The Indian government has swung into action within hours of a news report in a state run daily in China that a jumbo hydropower project will be built in Tibet.
On December 1, a senior Indian government official was quoted by the media in New Delhi as saying that plans are on to build a 10-gigawatt hydroelectric dam in the country’s northeastern state of Arunachal Pradesh, which shares a border with China. He pointed out that the “proposal” was being considered at the highest level of the government.
A week later, officials of the state-owned National Hydroelectric Power Corporation (NHPC) disclosed that a separate 2000-megawatt dam on the Subansiri River in the border state was on track to be commissioned by March 2022. The announcement comes after delays that have led to an escalation of the project cost from 69 billion to 200 billion Indian rupees (around $2.7 billion). The project in China, which has been slated for construction on the Yarlung Tsangpo river in Tibet’s Medog county, will generate 60 gigawatts of electricity capacity and will surpass the country’s Three Gorges Dam in terms of capacity.
The Yarlung Tsangpo (also called Yarlung Zangbo) is the highest altitude river in the world, and flows through Arunachal Pradesh in India’s northeast before joining the Brahmaputra River. Concerns have been raised over the possibility of hazards and loss of livelihood in the downstream region of India’s northeast after the project is completed.
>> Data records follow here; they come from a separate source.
{"compound": "surface-fluorinated monoclinic HfO₂(1̄11) (F areal density 18.3 nm⁻²)", "system": "one impact of a neutral 25 eV Ar atom, incident along the normal, aimed at a point 0.1 Å from the highest atom, which is F, on a line that passes 0.08 Å from F 1.8 Å above the top and 0.69 Å from Hf at the top, slab at 0 K", "method": "r2SCAN molecular dynamics", "remark": "not checked against measurements; one trajectory, not a mean", "number of the slab's bonds left broken (between the atoms that remain, after relaxing)": 11, "number of new bonds in the slab (between the atoms that remain, after relaxing)": 5}
{"compound": "Ca5Ag3", "space_group": "I4/mcm", "system": "r2SCAN structure", "method": "LAK + Boltzmann transport with a constant mean free path", "remark": "the same calculation in r2SCAN missed its lab check", "single-band carrier concentration at 295 K from the absolute value of the mean R_H [×10²² cm⁻³]": 1.39, "ratio of Hall mobility to mean free path (in nm) at 295 K [cm2/V·s]": 2.18}
{"compound": "the reaction Zn(C2H5)Cl* → Zn(C2H5)* + Cl* on Mo(110)", "method": "harmonic transition-state theory on rev-vdW-DF2", "remark": "this method missed its lab check on barriers; no saddle, as the path falls straight to the products; a reactant or product has no intact minimum", "log₁₀(k_−1/s⁻¹), reverse step, per site with θ = 1 for each reacting adsorbate, T = 300 °C": 3.9}
{"compound": "elemental silicon-I", "system": "indium–zinc defect pair (InSi–ZnSi), charge 0, spin 1/2, about Cs symmetry, nucleus: Si with 1 Zn at 2.32 Å and 3 Si at 2.33 to 2.36 Å, 4.07 Å from the atom with the most spin", "method": "PBEsol on HSE06 geometries", "remark": "the cell is far too small for this state; rough, as it's sensitive to the k-mesh; the isotropic part lacks core polarization", "Fermi-contact hyperfine coupling a for silicon-29 [MHz]": 5.23, "axial spin-dipolar term b of the ²⁹Si A-tensor (A∥ = a_iso + 2b) [MHz]": -1.08}
{"compound": "amorphous InGaZnO4 (cooled at 3 K/ps)", "system": "O atom (bonded to 1 In and 1 Ga at 1.78 to 2.04 Å), defect-free, quenched sample 8", "method": "HSE06 on r2SCAN geometries", "remark": "such values missed their lab check; a learned potential made the glass", "¹⁷O quadrupolar coupling constant C_Q [MHz]": -4.54}
{"compound": "gaseous GeCl2I", "system": "name: dichloroiodogermyl radical", "method": "B2GP-PLYP-D3(BJ)//ωB97X-D3(BJ)", "remark": "not checked against measurements", "vertical ionisation energy (VIE) [eV]": 8.98, "adiabatic ionization potential [eV]": 8.09, "AEA [eV]": 3.77}
{"compound": "gaseous MoClBr2", "system": "name: dibromochloromolybdenum", "method": "ωB97X-D3(BJ)", "harmonic vibrational frequency of mode 1 of 6 (ascending order) [cm-1]": 56, "harmonic vibrational frequency of mode 2 of 6 (ascending order) [cm-1]": 66, "harmonic vibrational frequency of mode 3 of 6 (ascending order) [cm-1]": 84, "harmonic vibrational frequency of mode 4 of 6 (ascending order) [cm-1]": 272, "harmonic vibrational frequency of mode 5 of 6 (ascending order) [cm-1]": 349, "harmonic vibrational frequency of mode 6 of 6 (ascending order) [cm-1]": 442}
{"compound": "a free-standing (112) film of 8 cation layers cut from tetragonal (P42/nmc) ZrO2", "system": "indexed on a 3.6 × 3.6 × 5.2 Å cell, with 1 × (O replaced by 2 F) on each face per 37 Å² cell", "method": "HSE06 on r2SCAN+rVV10 geometries", "remark": "not checked against measurements; it may have no barrier to the lower form; only metastable; the k-mesh can miss a band edge", "average ionization potential of the two surfaces [eV]": 9.23, "EA (average of both surfaces) [eV]": 3.67, "computed bandgap energy (counting any surface states) [eV]": 5.56}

The Indian government sees its northeastern region, which comprises eight border states, as the country’s “future powerhouse.” In 2001, the Central Electricity Authority (CEA) identified 168 large hydroelectric projects with a potential of 63,328 megawatts in the Brahmaputra River basin. The surface water resource of the region is around 652.3 billion cubic meters, comprising 34 percent of the country’s total water wealth, according to a report compiled by the government.
However, the region is also a biodiversity hotspot, prone to crises and geologically fragile besides being politically sensitive. Assam has been the worst affected among all the states and particularly devastated at regular intervals by flood and erosion over the past several decades, problems which the government has been unable to tackle.
The Indian government is of the opinion that the hydropower projects in the region would contribute towards mitigating floods besides providing an alternate source of clean energy. However, hydropower projects have themselves been the cause of floods in the region as evidenced from the dams on Ranganadi river in Arunachal Pradesh and Koipli at Dima Hasao in Assam. Large parts of western Assam were submerged last year, and again in 2016, after water was released from Kurichu dam in Bhutan.
As such, the government will certainly have to assuage the fears of local communities if these northeastern hydropower projects are to be expedited. The delay in commissioning the Subansiri project had been primarily due to the protests that shook Assam four years ago. The powerful All Assam Students’ Union has reiterated its demand for the halt the construction of the project.
In 2016, the border district of Tawang in Arunachal Pradesh erupted in protest against the government’s plan for hydropower projects in the region. A large number of Buddhist lamas who had taken part in the agitation were of the view that the schemes for harnessing hydropower would severely impact several religious sites in the district. Similarly, the plan to construct a dam to generate 2,288 megawatts on the Dibang River in the same state has sparked a controversy since the government had allegedly ignored environmental regulations.
Rajeev Bhattacharyya is a senior journalist in Assam.